Google Gets Sued ForAdSense! Patent Infringement

August 7, 2008 0

Google Gets Sued For “AdSense!” Patent Infringement

In a fresh stint of technology battle headed to the “Patent and Trademark Office’s” recent narrowing of what qualifies as a patentable software innovation may help Google in this case but could harm the Internet giant in other lawsuits.

Consecutively for the fourth time this year, Google last week has been sued for patent infringement by Web Tracking Solutions and Daniel Wexler, claiming that its patent on third-party on-line accounting systems is being violated by Google’s AdSense offering.

According to a complaint lodged on July 31, Google’s AdSense service violates Wexler’s patent, “Third-party on-line accounting system and method thereof,” which was filed on Oct. 11, 1996, and granted Sept. 28, 1999.

Try reading the patent without fretting over the question of what the USPTO was thinking when it approved this as a “non-obvious” process.

In general, the patent sets forth a way to provide online accounting and statistical information about ads served by a third party — Google, for example — to a Web site on behalf of advertisers.

In other words, it seems that the USPTO thought that the idea of actually accounting for how many ad clicks were made by an advertising service to its clients is somehow deserving of monopoly protection.

Google has long been a foe of frivolous patents and last year backed calls for patent reform. “Google and other technology companies increasingly face mounting legal costs to defend against frivolous patent claims from parties playing with the system to forestall competition or reap windfall profits,” the company said in a blog post last year.

“This marks the fourth time Google has been sued for patent infringement in 2008. In 2007, the company was named in 13 patent suits.”

In a recent post on University of Missouri law professor Dennis Crouch’s blog, Patently-O, guest blogger John F. Duffy raises the possibility that Google may have a harder time enforcing its software patents because of the PTO-revised position on what is patentable.

Duffy mentions in reference to the Bilski case, which is currently being appealed, that the PTO “takes the position that process inventions generally are un-patentable unless they [result in a physical transformation of an article] or are [tied to a particular machine.]”

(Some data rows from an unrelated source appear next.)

{"formula": "MgZrO3", "sg": "R3c", "case": "(11-20) surface, 5.3 Å film", "xc": "rigid-ion Morse (force field)", "specific surface energy [J m⁻²]": 1.76}
{"formula": "NbW3S8", "sg": "Pmm2", "case": "neutral W vacancy (site 2 of 3), 24-atom cell", "xc": "DFT-r2SCAN", "DOS near E_F (about ±0.4 eV) [states/eV per atom]": 0.220}
{"formula": "Pt2Ni6GeSi3", "sg": "Pm, no. 6", "xc": "DFT (LDA)", "remark": "doubtful: the average over energy may be far from the value at the Fermi level itself, and can even change the other way", "DOS near E_F (about ±0.4 eV) [states/eV per atom]": 0.378}
{"formula": "Zn6S3SeTe2", "sg": "Pmm2, no. 25", "case": "point defect Li_i^0, 24-atom cell", "xc": "DFT-PBEsol", "max. displacement of host atoms [Å]": 0.163}
{"formula": "6H-zinc sulfide(10-10) slab", "case": "7.8 Å film", "experiment": "bulk ZnS (6H, P63mc): band gap 3.84 eV", "xc": "HSE06@PBE", "theoretical band gap E_g [eV]": 1.99}
{"formula": "TaNiSi2(100) slab", "sg": "Pmn2_1, no. 31", "case": "4.1 Å film", "xc": "DFT-r2SCAN", "DOS near E_F (about ±0.2 eV) [states/eV per atom]": 0.528}
{"formula": "MgZnO2", "sg": "P3m1", "xc": "DFT-PBE", "a [Å]": 3.298, "c-axis lattice parameter [Å]": 10.44}
{"formula": "Ge2SiC3", "sg": "Cm", "xc": "DFT-r2SCAN", "theoretical maximum gap around the Fermi energy [eV]": 0.406, "theoretical E_gap (HOMO-LUMO) [eV]": 0.406}
{"formula": "Hf2ZrTiN4(010) slab", "sg": "C2/m, no. 12", "case": "4.7 Å film", "xc": "DFT-r2SCAN", "DOS near E_F (about ±0.2 eV) [states/eV per atom]": 0.455}
{"formula": "IrCS4(010) slab", "sg": "P2_1/c, no. 14", "case": "11.3 Å film", "xc": "DFT-PBEsol", "average nearest-neighbor distance ⟨d_NN⟩ [Å]": 1.879, "slab thickness d between the centres of the outermost atoms [Å]": 10.37, "min. internuclear distance [Å]": 1.572}
{"formula": "ordered In1.5Al0.5O3", "sg": "R3, no. 146", "case": "point defect V_Al^0, 40-atom cell, from the pure elements", "xc": "DFT-PBEsol", "defect formation enthalpy ΔH_f [eV]": 12.71}
{"formula": "molybdenum", "case": "thin (111)-oriented layer, about 13 Å thick, with In for the outermost Mo", "xc": "DFT-PBE", "DOS near E_F (about ±0.2 eV) [states/eV per atom]": 0.914}
{"formula": "zinc-blende indium phosphide", "sg": "F-43m, no. 216", "experiment": "shear modulus 33 GPa, Young's modulus 86 GPa, C11 102.2 GPa (single crystal, 298 K), C12 56.1 GPa (zincblende, 300 K), C44 46 GPa, Poisson's ratio 0.36", "xc": "PBE+D4", "G_Hill [GPa]": 31.27, "E_Hill [GPa]": 80.93, "C11 [GPa]": 91.86, "C12 [GPa]": 52.34, "C44 [GPa]": 42.53, "Poisson's ratio (Voigt–Reuss–Hill average)": 0.294}
{"formula": "Zr6AlSiC4", "sg": "P-6m2, no. 187", "case": "point defect V_Zr^0 (site 2 of 3), 36-atom cell, from the pure elements", "xc": "DFT-PBE", "remark": "doubtful: it includes the strain energy of another functional's geometry", "defect formation enthalpy ΔH_f [eV]": 5.19}
{"formula": "TiPt3SSe7", "sg": "Pm, no. 6", "case": "point defect S_Pt^0 (next to 2 S and 4 Se), 24-atom cell, from the pure elements", "xc": "PBE+D3(BJ)", "defect formation enthalpy ΔH_f [eV]": 1.81}
{"formula": "ZrMoS4", "sg": "P-6m2", "case": "Ti substituting for Zr, 1 in 4", "xc": "DFT (LDA)", "remark": "doubtful: it includes the strain energy of another functional's geometry", "ΔE_sub [eV]": 0.15}
{"formula": "zinc-blende cadmium telluride", "case": "point defect Ga_Cd, 1 in 16", "xc": "DFT-PBEsol", "ΔE_sub [eV]": 1.00}
{"formula": "HfSc3N4", "sg": "Pm-3m, no. 221", "xc": "DFT-PBEsol", "formation energy per atom [eV per atom]": -2.10}
{"formula": "rutile-type iridium oxide(110) slab", "case": "6.4 Å film", "xc": "DFT-r2SCAN", "specific surface energy [J m⁻²]": 1.74}
{"formula": "Ti4NbN5", "sg": "Immm, no. 71", "xc": "DFT-PBE", "formation energy per atom [eV per atom]": -1.59}
{"formula": "ordered Ta0.4Nb0.6N", "sg": "P-6m2, no. 187", "case": "point defect V_Nb^0 (site 2 of 2), 40-atom cell", "xc": "DFT-PBEsol", "average nearest-neighbor outward relaxation at the defect site [Å]": 0.077, "max. displacement of host atoms [Å]": 0.156}
{"formula": "YInSc4Ga2N8", "sg": "C222, no. 21", "xc": "DFT-PBE", "volume per atom [A^3/atom]": 11.8}
{"formula": "PdAu(001) slab", "sg": "P2/m, no. 10", "case": "11.5 Å film", "xc": "EAM (force field)", "specific surface energy [J m⁻²]": 1.18}
{"formula": "FeCoSi4(001) slab", "sg": "C2/m, no. 12", "case": "12.9 Å film", "xc": "DFT-PBE", "remark": "doubtful", "DOS near E_F (about ±0.2 eV) [states/eV per atom]": 0.571}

While this might invalidate some of Google’s patents, it should also provide Google with a defense against patent claims such as Wexler’s.

Whether or not Wexler’s patent qualifies as such is a matter for the courts, but the Patent and Trademark Office appears to have narrowed its definition of what qualifies as a patentable software innovation, a change that should help Google as a defendant in patent cases.